- The U.S. military mission will advise African troops
- The Lord's Resistance Army has terrorized central Africa for 20 years
- Some lawmakers question the deployment of U.S. troops in the mission
The current mission deploying approximately 100, mainly U.S. special forces to Africa will be "short term" and not open-ended in nature, Obama administration officials told members of the House Foreign Affairs Committee Tuesday.
"We don't have a specific timetable, we are talking I think months, but I wouldn't put a number on it at this point," Assistant Secretary of Defense Alexander Vershbow told committee members.
President Barack Obama notified Congress earlier this month about the mission, as required under the War Powers Act. The U.S. troops are serving in a mostly advisory role to forces from Uganda, South Sudan, Democratic Republic of Congo, and the Central African Republic to assist them in dismantling the notorious Lord's Resistance Army and hunt down its elusive leader, Joseph Kony. The group has terrorized central Africa through its abduction of children to serve as soldiers in a campaign of rape, pillaging and murder over two decades.
While the mission does not call for the U.S. troops to engage in direct combat operations, they are carrying weapons to be used in self-defense should the need arise, which triggered the requirement to notify Congress of their deployment.
"We will review the operation in a few months to see whether it's achieving the desired effect through this enhanced qualitative change in the nature of the training that we are providing, and to see whether it is having effects" in terms of eroding the LRA, Vershbow said.
"This is a short-term deployment with specific goals and objectives," Deputy Assistant Secretary of State for African Affairs Donald Yamamoto told the committee. "We believe the U.S. advisers can provide critical capabilities to help regional forces succeed. We will regularly review and assess whether the advisers' effort is sufficient to enhance the regional effort to justify continued deployment."
Despite the stated advisory role of U.S. forces in the mission, members of the committee voiced concern over the way Congress was informed of the mission, and its future scope.
"I believe (the notification to Congress) came out Friday afternoon, just before members were breaking for a week to go back for district work periods," Rep. Don Manzullo, R-Illinois, said. " I have a lot of concerns. I have a lot of anxious moments about whether or not the number of troops won't grow to 200-300 or even more."
Manzullo said he would reserve final judgment on those questions for a later time.

WHAT TO PRODUCE: Say whether each statement below agrees with the article on the U.S. mission in Africa, and back each yes or no with the deciding words from the article, quoted exactly. 1. Officials gave a fixed number of months for the mission. 2. The U.S. troops carry weapons for self-defense. 3. Rep. Don Manzullo worried that the number of troops could grow.

PROVIDED RECORDS:

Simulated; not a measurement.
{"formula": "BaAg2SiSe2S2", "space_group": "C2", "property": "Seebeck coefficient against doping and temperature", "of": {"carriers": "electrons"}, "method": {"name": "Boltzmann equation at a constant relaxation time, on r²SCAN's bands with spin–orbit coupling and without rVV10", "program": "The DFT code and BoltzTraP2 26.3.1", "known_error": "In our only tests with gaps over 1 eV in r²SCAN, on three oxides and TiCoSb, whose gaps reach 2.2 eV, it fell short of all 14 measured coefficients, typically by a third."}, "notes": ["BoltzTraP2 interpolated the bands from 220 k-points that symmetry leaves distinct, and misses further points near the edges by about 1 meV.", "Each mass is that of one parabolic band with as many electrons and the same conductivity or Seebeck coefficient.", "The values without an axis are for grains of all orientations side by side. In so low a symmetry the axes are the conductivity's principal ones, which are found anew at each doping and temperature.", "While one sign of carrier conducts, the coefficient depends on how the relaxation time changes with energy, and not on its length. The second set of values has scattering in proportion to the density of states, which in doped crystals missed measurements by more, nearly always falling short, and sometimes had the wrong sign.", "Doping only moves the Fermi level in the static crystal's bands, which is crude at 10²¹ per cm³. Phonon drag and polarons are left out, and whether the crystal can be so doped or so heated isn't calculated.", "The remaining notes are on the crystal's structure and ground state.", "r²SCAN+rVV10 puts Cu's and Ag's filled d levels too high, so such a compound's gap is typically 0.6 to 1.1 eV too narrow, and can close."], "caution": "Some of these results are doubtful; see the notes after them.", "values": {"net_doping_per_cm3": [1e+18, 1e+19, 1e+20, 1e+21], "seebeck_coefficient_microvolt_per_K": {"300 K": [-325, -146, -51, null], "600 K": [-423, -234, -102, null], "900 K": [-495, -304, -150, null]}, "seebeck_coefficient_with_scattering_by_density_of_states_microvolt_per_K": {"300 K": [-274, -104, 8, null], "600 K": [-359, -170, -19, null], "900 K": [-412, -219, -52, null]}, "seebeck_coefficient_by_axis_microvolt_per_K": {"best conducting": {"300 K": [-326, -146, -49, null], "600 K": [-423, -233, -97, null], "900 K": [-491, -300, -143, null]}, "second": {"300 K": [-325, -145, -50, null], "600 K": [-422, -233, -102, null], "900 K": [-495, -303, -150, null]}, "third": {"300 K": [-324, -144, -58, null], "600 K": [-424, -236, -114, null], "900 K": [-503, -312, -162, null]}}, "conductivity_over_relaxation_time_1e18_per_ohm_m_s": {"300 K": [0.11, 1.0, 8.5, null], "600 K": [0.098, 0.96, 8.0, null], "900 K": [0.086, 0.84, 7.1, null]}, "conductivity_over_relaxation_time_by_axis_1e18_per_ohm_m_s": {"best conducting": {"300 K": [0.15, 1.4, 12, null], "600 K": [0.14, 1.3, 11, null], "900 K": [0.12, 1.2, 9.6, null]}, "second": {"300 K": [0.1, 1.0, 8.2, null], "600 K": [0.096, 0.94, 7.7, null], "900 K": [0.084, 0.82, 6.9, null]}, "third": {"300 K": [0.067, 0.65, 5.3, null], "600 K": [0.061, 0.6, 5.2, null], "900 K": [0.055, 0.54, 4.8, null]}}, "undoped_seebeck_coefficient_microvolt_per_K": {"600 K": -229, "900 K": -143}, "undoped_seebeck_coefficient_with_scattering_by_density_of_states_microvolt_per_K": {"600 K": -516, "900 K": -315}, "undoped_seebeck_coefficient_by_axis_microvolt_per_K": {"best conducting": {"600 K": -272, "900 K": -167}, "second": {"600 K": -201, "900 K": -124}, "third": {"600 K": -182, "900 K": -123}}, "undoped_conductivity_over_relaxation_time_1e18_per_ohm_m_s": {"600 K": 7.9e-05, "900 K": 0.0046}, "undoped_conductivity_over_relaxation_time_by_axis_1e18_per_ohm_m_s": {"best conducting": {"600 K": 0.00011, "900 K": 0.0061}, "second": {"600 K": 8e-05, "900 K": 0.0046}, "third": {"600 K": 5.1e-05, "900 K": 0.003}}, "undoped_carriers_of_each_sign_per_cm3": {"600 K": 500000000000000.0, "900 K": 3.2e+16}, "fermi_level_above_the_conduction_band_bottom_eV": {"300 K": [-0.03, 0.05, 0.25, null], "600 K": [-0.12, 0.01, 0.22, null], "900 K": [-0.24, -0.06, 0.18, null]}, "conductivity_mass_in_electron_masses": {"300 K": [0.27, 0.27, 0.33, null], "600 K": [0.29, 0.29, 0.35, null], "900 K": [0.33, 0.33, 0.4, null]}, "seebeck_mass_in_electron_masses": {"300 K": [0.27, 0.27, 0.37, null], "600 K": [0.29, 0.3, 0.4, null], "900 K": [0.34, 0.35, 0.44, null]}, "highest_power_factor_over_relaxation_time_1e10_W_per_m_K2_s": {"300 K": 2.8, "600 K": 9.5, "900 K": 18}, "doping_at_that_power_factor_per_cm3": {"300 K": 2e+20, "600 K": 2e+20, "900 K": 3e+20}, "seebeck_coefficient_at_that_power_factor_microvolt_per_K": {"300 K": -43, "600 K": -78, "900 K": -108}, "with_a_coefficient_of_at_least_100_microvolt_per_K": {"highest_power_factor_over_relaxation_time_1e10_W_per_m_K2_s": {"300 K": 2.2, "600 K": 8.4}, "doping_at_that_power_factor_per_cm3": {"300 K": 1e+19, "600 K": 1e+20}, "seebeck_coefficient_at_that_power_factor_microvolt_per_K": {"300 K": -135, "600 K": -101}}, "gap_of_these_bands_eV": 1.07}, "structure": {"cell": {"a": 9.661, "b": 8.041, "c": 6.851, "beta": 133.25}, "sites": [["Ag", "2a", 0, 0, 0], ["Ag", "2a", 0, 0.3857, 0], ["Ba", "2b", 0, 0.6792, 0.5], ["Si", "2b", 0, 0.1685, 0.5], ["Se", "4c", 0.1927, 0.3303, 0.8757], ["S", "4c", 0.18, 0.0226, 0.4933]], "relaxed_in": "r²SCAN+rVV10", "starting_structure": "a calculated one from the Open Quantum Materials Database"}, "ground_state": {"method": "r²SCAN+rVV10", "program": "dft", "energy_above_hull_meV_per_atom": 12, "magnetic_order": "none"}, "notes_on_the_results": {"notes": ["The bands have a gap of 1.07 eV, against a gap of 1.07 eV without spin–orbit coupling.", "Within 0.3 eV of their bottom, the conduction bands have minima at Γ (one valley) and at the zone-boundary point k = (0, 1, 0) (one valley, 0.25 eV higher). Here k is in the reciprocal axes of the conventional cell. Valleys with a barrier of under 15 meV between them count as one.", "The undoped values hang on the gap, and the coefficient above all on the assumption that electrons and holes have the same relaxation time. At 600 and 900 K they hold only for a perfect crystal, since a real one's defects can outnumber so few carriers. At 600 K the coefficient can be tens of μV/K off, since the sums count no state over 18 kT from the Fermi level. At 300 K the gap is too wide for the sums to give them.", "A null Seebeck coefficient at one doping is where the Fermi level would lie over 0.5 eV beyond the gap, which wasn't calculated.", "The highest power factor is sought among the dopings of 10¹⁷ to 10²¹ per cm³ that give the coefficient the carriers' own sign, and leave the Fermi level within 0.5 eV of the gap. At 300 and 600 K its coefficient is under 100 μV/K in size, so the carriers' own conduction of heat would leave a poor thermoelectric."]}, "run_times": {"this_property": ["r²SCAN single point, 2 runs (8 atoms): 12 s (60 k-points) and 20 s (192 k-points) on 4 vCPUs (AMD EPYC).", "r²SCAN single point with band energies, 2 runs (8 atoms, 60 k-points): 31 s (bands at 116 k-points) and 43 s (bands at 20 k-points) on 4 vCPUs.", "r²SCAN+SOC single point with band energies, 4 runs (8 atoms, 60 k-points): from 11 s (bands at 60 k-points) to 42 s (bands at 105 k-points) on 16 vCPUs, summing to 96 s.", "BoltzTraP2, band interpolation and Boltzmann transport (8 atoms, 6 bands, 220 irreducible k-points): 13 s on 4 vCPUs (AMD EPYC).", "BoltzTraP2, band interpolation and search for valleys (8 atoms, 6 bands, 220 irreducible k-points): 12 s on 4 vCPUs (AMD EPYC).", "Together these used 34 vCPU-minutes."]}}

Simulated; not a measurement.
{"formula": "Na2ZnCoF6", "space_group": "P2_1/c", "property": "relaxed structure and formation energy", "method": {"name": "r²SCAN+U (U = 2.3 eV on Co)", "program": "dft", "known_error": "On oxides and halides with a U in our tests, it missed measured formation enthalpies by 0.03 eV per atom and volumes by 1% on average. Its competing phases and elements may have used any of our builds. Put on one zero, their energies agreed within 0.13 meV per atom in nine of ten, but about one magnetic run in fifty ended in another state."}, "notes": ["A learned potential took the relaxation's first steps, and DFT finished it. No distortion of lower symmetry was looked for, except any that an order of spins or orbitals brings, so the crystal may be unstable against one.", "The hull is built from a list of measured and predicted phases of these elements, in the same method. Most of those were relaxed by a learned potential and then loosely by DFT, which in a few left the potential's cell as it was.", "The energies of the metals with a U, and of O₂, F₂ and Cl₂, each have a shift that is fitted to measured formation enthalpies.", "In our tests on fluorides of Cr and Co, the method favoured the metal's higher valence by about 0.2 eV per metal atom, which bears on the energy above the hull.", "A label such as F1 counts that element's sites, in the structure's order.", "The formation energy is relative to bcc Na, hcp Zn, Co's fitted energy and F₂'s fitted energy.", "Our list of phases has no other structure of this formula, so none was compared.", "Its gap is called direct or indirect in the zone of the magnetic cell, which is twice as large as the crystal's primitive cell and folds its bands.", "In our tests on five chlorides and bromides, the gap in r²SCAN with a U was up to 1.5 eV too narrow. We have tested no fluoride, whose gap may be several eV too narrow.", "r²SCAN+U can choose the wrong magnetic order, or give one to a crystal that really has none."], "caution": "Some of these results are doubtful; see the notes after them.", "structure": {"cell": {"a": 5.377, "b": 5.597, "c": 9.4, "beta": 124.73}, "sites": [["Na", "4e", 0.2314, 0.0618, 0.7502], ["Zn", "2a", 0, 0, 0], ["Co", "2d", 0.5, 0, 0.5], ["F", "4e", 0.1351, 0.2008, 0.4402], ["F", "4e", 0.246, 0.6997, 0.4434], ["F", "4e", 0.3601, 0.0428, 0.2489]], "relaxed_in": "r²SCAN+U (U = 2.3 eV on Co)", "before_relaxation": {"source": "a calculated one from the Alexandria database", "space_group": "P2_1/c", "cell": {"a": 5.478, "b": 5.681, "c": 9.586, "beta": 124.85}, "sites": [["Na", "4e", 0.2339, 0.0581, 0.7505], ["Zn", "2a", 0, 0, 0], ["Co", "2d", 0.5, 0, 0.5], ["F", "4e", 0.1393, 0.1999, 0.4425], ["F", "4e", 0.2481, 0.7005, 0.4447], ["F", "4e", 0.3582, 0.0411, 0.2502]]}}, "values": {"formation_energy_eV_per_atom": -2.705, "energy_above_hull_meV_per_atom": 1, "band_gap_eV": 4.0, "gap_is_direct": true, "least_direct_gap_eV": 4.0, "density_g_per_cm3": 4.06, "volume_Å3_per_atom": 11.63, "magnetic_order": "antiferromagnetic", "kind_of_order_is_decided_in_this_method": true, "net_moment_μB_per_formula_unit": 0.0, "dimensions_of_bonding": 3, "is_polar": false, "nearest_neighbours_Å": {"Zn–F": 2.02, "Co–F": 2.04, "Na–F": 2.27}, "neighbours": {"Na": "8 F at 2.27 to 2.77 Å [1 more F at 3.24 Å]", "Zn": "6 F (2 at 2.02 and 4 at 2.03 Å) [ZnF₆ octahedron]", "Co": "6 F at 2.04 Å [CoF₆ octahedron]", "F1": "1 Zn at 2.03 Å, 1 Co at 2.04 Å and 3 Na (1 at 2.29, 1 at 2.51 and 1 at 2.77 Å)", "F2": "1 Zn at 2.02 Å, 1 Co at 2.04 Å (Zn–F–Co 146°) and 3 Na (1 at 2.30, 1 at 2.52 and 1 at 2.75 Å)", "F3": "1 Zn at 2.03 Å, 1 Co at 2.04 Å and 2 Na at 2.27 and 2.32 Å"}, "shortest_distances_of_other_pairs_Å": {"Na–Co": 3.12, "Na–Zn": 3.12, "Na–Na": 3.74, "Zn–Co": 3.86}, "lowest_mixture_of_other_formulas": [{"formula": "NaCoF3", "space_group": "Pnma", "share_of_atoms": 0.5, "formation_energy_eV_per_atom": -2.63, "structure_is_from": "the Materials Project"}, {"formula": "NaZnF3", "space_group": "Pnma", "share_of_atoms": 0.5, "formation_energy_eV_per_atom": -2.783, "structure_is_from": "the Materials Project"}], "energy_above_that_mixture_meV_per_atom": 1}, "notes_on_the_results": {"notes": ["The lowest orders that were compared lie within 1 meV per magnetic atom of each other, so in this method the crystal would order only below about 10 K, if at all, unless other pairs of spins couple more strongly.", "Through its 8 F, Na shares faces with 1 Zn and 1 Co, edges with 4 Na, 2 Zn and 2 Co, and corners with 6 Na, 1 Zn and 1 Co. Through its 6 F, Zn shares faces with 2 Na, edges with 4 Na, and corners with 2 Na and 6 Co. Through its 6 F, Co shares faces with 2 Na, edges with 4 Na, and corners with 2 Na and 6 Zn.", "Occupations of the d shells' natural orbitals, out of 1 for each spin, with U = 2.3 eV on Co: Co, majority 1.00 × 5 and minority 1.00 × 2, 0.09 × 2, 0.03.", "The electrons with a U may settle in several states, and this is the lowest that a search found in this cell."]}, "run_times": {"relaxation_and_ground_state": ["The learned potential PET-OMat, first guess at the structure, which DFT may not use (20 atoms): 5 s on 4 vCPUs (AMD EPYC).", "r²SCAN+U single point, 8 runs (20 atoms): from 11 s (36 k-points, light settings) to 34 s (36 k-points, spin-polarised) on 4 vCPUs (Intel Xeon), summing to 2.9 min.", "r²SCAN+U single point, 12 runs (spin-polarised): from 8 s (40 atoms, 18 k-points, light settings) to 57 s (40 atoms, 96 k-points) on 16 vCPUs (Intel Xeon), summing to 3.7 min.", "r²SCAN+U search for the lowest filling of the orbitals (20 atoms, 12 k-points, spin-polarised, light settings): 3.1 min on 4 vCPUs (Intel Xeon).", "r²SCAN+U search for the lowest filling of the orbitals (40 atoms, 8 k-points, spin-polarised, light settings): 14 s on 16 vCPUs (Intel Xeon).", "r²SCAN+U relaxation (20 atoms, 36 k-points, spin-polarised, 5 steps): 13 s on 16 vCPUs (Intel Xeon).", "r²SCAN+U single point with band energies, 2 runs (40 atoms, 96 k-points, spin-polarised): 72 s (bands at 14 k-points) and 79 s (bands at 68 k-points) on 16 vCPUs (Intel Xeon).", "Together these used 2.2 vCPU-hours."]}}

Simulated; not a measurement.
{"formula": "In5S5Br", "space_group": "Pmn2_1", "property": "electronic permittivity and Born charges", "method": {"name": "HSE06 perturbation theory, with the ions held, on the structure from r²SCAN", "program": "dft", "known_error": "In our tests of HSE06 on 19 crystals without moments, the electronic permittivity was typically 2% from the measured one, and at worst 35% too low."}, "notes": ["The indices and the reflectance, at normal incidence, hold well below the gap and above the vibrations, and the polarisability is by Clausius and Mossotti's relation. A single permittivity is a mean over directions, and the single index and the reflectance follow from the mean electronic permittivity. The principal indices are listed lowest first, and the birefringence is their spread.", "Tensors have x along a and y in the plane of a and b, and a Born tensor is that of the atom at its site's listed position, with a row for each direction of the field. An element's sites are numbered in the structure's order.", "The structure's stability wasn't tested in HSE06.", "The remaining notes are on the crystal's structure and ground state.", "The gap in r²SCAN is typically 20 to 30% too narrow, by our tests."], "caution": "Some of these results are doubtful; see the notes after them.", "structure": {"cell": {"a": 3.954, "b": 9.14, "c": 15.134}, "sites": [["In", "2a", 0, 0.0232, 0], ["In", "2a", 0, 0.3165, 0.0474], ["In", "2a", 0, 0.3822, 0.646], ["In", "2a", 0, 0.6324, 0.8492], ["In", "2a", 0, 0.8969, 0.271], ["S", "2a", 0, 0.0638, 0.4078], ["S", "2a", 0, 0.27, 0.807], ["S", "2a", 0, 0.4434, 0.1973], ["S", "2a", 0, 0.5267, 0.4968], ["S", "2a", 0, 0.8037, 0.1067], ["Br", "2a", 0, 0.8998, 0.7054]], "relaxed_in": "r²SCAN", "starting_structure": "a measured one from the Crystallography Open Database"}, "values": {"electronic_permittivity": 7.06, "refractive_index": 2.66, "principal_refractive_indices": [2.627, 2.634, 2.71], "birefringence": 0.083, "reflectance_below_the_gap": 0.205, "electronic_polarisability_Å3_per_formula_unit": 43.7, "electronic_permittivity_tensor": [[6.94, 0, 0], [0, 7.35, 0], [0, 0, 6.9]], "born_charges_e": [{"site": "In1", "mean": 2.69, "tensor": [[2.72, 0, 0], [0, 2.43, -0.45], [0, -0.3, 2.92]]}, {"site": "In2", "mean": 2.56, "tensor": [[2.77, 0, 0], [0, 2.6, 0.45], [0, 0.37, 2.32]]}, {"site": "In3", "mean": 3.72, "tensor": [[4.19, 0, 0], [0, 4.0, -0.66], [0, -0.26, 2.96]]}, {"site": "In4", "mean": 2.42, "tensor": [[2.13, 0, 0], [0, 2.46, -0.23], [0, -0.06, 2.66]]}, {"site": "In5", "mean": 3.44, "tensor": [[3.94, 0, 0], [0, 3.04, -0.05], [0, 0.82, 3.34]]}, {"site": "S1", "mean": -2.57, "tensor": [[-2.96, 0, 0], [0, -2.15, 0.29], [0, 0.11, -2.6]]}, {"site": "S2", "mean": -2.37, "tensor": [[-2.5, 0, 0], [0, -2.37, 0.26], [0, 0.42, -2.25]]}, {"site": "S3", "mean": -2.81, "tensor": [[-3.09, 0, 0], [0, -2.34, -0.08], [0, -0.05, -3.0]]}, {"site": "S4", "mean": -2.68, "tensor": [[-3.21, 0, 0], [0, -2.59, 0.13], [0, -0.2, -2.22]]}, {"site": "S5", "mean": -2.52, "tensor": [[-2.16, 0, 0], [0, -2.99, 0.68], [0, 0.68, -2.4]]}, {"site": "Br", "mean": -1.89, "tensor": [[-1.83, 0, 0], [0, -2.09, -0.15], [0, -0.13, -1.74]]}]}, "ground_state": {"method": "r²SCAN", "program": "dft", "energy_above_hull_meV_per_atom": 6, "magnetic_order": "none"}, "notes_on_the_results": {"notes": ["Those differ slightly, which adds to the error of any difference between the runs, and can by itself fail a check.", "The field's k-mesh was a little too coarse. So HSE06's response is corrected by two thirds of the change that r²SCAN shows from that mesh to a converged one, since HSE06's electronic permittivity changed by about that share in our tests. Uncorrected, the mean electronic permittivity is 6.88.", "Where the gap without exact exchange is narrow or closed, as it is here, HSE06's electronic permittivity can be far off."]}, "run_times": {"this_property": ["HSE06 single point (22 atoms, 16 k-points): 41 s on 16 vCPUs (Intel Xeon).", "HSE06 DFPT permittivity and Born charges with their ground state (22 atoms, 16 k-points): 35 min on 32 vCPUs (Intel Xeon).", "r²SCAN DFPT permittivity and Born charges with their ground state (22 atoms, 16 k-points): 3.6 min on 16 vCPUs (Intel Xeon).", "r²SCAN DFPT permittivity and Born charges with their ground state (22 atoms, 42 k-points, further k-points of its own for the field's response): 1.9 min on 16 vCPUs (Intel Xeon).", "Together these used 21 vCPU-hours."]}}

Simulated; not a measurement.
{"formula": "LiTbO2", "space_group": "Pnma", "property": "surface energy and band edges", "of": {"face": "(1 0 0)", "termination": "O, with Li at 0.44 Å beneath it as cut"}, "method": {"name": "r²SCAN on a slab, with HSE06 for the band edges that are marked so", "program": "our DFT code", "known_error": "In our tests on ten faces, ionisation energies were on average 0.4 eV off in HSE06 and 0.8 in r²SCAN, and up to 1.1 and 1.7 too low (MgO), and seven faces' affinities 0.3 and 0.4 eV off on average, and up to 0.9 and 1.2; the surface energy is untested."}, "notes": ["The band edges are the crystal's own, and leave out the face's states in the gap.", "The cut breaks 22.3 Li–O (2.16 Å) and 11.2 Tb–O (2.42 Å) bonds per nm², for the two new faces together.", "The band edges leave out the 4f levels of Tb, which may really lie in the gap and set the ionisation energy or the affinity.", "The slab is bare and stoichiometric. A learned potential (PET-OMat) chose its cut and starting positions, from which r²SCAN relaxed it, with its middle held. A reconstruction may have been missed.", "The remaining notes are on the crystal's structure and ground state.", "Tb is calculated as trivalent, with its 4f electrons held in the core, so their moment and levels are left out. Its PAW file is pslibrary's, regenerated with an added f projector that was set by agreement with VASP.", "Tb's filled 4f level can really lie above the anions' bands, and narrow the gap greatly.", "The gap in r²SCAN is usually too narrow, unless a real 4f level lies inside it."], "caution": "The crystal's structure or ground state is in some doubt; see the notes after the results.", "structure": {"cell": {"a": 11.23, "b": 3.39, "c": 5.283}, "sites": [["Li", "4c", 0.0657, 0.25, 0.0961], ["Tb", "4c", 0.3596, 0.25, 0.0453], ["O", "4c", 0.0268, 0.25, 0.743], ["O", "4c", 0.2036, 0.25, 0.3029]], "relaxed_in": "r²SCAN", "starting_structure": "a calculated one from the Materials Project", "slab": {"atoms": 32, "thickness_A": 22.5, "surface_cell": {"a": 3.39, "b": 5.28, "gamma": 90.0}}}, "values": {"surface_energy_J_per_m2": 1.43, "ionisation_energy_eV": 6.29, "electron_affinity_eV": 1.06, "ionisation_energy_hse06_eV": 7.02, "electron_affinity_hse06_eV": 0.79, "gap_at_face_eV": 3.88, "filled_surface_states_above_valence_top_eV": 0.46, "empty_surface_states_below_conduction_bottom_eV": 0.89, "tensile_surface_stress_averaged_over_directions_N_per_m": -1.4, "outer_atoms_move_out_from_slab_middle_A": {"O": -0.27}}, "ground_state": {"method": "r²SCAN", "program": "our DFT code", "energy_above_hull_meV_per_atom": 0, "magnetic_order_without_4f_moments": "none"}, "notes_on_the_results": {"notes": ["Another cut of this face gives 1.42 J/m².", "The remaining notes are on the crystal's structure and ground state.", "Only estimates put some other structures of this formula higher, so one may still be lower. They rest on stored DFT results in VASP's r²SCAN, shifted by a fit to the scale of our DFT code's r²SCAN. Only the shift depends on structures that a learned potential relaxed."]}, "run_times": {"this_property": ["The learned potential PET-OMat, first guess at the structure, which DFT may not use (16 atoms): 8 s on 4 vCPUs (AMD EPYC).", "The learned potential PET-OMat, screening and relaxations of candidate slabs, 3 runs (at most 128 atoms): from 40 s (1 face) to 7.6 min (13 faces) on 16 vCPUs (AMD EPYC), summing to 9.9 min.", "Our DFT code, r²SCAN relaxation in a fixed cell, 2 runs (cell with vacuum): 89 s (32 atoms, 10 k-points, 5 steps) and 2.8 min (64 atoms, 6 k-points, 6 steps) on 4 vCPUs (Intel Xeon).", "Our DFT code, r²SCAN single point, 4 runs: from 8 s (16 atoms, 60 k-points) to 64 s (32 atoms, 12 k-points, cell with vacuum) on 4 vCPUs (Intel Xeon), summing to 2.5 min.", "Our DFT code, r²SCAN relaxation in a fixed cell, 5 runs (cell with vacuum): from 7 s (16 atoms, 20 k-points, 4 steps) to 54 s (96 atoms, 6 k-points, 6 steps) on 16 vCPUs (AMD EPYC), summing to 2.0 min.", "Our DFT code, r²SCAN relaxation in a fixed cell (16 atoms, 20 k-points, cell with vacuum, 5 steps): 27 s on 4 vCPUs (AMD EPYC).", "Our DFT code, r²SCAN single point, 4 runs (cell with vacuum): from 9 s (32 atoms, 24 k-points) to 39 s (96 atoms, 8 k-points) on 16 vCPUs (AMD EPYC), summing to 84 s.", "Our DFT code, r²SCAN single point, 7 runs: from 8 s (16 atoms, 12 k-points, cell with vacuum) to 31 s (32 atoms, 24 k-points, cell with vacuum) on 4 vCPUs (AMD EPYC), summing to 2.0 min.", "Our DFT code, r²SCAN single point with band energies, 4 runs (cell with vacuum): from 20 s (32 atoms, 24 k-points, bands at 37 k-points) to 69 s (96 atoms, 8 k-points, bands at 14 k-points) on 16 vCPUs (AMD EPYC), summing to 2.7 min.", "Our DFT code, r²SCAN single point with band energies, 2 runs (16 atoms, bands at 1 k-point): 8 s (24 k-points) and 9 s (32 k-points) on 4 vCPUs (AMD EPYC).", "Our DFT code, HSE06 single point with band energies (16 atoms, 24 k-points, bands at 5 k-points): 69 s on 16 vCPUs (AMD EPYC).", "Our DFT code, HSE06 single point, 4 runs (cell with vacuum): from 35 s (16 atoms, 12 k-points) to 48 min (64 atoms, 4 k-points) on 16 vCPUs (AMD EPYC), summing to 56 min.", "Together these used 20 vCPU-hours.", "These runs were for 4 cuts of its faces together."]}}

EXERCISE RESPONSE:
1. No: "We don't have a specific timetable, we are talking I think months, but I wouldn't put a number on it at this point"
2. Yes: "they are carrying weapons to be used in self-defense should the need arise"
3. Yes: "I have a lot of anxious moments about whether or not the number of troops won't grow to 200-300 or even more."